ScraperXML (Open Source XML Web Scraper C# Library) please help verify my work... - Printable Version
+- XBMC Community Forum (http://forum.xbmc.org)
+-- Forum: Development (/forumdisplay.php?fid=32)
+--- Forum: Scraper Development (/forumdisplay.php?fid=60)
+--- Thread: ScraperXML (Open Source XML Web Scraper C# Library) please help verify my work... (/showthread.php?tid=50055)
Lmfao - Nicezia - 2009-05-30 16:42
I finally boned up enough on my C++ to be able to follow the flow of XBMC's ScraperParser, so now i've run into 3 curiosities
Correct me if i'm wrong, but it looks to me in the source code that clean cleans the buffers not the Regular Expression match strings.
that might be my whole problem as i'm cleaning the matches before applying them to the output and not the input before matching the regular expression.
And one last thing, does trim option remove ALL whitespace, Leading & Trailing whitespace, just leading whitespace, or just trailing whitespace.
Don't answer just yet, stillexaminingXBMC source, so i might figure out the answer myself
Allright everything figured out now - Nicezia - 2009-05-31 14:37
Version 4.0 should be up sometime before midnight figured everything out now, just finished testing all the changes, soon as i optimize code and add logging all XBMC suport for all XBMC featres, and everything that XBMC scrapes will be fully supported, of course this as well is not a drop in solution for the older versions.
- DonJ - 2009-05-31 19:37
Good to hear!
- Nicezia - 2009-05-31 21:38
Good to actually be at this point finally, the scrapers for dummies tutorial was a little misleading as to when and where things happen and a little bit wrong on what some attributes actually do(though close enough to allow a working scraper to be made by following it), but once i got to a point where i could read XBMC source code, it all became clear.
Next step is letting other people mess around with it and make suggestions and point out bugs,
I've tried to make it easy as possible to deal with each type of scraper takes only two commands, one to retrieve the search results and one to retrieve the details(Save for the tvscrapers which take three commands, two to get info about the series, and one to get episode details (with the optional episode list update to retieve new episode info)
Later I'm going to add a relevance feature so that results can be auto selected, but i need a minute break from this library )
I'm looking forward to suggestions and criticism, and i'm getting started on a scraper tester tomorrow(though that's partially done in the program that i've developed to test the library) for both .net and mono.
- Nicezia - 2009-05-31 22:05
Still one question about the trim option, i still can't figure out if it removes ALL white space, just leading, or just trailing, or leading and trailing spaces
most of my results look okay but i still am not sure if i have the function for that right, as for the moment i have it removing leading and trailing whitespace
- jmarshall - 2009-06-01 01:56
Leading and trailing I should think, yes.
4.0 Uploaded - Nicezia - 2009-06-01 07:47
Well its up.
The good: Everything works for me tested all scrapers on it and it retrieves all info asked for.
The Bad: Haven't finished adding the logging as of yet.
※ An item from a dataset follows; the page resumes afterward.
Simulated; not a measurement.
{"material": "amorphous B₀.₅Sc₀.₅O₀.₉₁N₀.₃₉ on GaN", "family": "amorphous insulators on GaN and silicon carbide", "design": {"channel": "GaN", "host": "Sc", "guest": "B", "share": 0.5, "nitrogen": 0.3}, "what": "band alignment of amorphous B₀.₅Sc₀.₅O₀.₉₁N₀.₃₉ on GaN(0001)", "method": "The line-up is the mean of 10 stacks in r²SCAN, and the insulator's edges are the median of 6 vibrating cells in dielectric-dependent PBE0. All were quenched with the learned potential PET-MAD. The channel's edges are HSE06's, with spin–orbit coupling. The code is our DFT code, but for the channel's lattice and spin–orbit shift and the permittivity, which are VASP's. The interfaces are abrupt, with no interlayer. A stack has a gap if r²SCAN gives it over 0.3 eV at its one k-point. The others are averaged in, and the barriers are unsound if they are the majority. The optical permittivity is from r²SCAN in VASP.", "check_against_measurements": {"summary": "Barriers for holes were compared with 18 photoemission values from three groups, mostly of simple oxides on GaN. A change of insulator within one group's values was 0.63 eV off, against 1.03 eV for predicting no change, but among the metal oxides alone it was hardly better than predicting no change. Barriers for electrons failed the same check (1.6 eV off, no better than no change), and oxynitrides, the interface's own dipole and the other properties are unchecked.", "properties": {"barrier for holes": {"bar": "missed, with an error in a change of 0.63 eV, where 0.5 was allowed and predicting no change gives 1.03", "least_change_taken_as_resolved": "0.65 eV"}}, "failed": {"barrier for electrons": "an error in a change of 1.63 eV, against a bar of 0.50 and 1.60 for predicting no change"}}, "known_limit": "Against 12 measured cases on GaN and SiC, ten of this method's conduction edges were within about 0.8 eV, as often high as low. MgO's was about 3 eV too low, and that of an oxide of Al and Ti 1.5 eV too high. So a change in the barrier for electrons between insulators was no better than predicting none.", "caveats": ["By our own rule, a cell is partly crystallised if its cations' strongest Bragg peak is over half a perfect crystal's. Glassy ones have 0.15 to 0.4 of it, and some lie between.", "The hybrid's gaps of these glasses can miss those of real films by about 2 eV either way. Silica's is 9.9 eV against a measured 8.9 (Afanas'ev and Stesmans, 2000), and MgO's barriers on GaN are 2.3 eV for holes and 0.1 for electrons, against a measured 1.2 and 2.8 (Supardan and colleagues, 2019)."], "percent_of_stacks_with_a_gap": 100.0, "channel_gap_ev": 3.154, "values": {"electron_barrier_ev": 2.363, "hole_barrier_ev": -0.019, "insulator_gap_ev": 5.498, "density_g_cm3": 2.723, "optical_permittivity": 3.532}, "standard_errors_of_sampling": {"electron_barrier_ev": 0.136, "hole_barrier_ev": 0.13, "insulator_gap_ev": 0.08, "density_g_cm3": 0.075, "optical_permittivity": 0.105}, "partly_crystallised_but_counted_with_the_rest": {"stacks": "0 of 10", "cells_of_the_glass": "0 of 6"}, "definitions": "The barrier for holes is the channel's valence edge less the insulator's, and that for electrons is the insulator's conduction edge less the channel's. By our own rule, the glass's valence edge passes over one filled level for every 20 anions, which in oxides usually puts it 0.2 to 0.7 eV under the highest, and with nitrogen can put it further. Its conduction edge passes over up to as many empty levels that are spread over fewer than ten atoms.", "run_times": ["r²SCAN and HSE06 on the channel's crystal in our DFT code (4 atoms): 11 s on 16 vCPUs (Intel Xeon).", "melt, quench and vibrations of the glass with PET-MAD, 6 runs (120 atoms): 2,252 to 2,642 s each on 4 vCPUs (AMD EPYC).", "r²SCAN relaxation of the glass in our DFT code, 6 runs (120 atoms): 533 to 1,695 s each on 16 vCPUs (AMD EPYC, Intel Xeon).", "levels of the glass in our DFT code, once with HSE06 and twice with dielectric-dependent PBE0, 6 runs (120 atoms): 348 to 788 s each on 16 vCPUs (Intel Xeon).", "melt and quench of the insulator on the channel with PET-MAD, 10 runs (305 atoms): 842 to 1,966 s each on 16 vCPUs (AMD EPYC, Intel Xeon).", "r²SCAN relaxation of the stack in our DFT code, 10 runs (395 atoms): 420 to 1,782 s each on 16 vCPUs (Intel Xeon)."]}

There's sure to be some bugs running on other systems
The Ugly: There are no programs up to demonstrate its usage, though I'm working on that and should be done by tomorrow this time. This program i'm working on can also double as a scraper tester (Pure console program) and won't neccessarily be using the object's i've made for GUI programs(which are mostly objects to save and restore settings at runtime)
- Nicezia - 2009-06-01 10:52
Just a little note, Adultcdmovies doesn't exist anymore so you might want to remove it from the svn
- zag - 2009-06-01 12:25
Great work, looking forward to some kind of test app just to show how it works to normal users like in v1.0
Also do you have a list of the working XBMC scrapers? I've had a look at the Wiki and SVN but couldn't find anything.
EDIT: I guessed the names from the svn and posted a list here
If the XBMC scrapers do become the standard for other HTPC apps, would people want a site that collects them all in one place and shows if they are working/broken?
- Nicezia - 2009-06-01 13:19
zag2me Wrote:Great work, looking forward to some kind of test app just to show how it works to normal users like in v1.0
Currently uploading a few edits and a console test app that i've just finished up. It displays the function calls, as far as the actual gui usage of the settings, i have a tiny little bit of work to do on it at the moment, currently all scrapers will only run with default settings.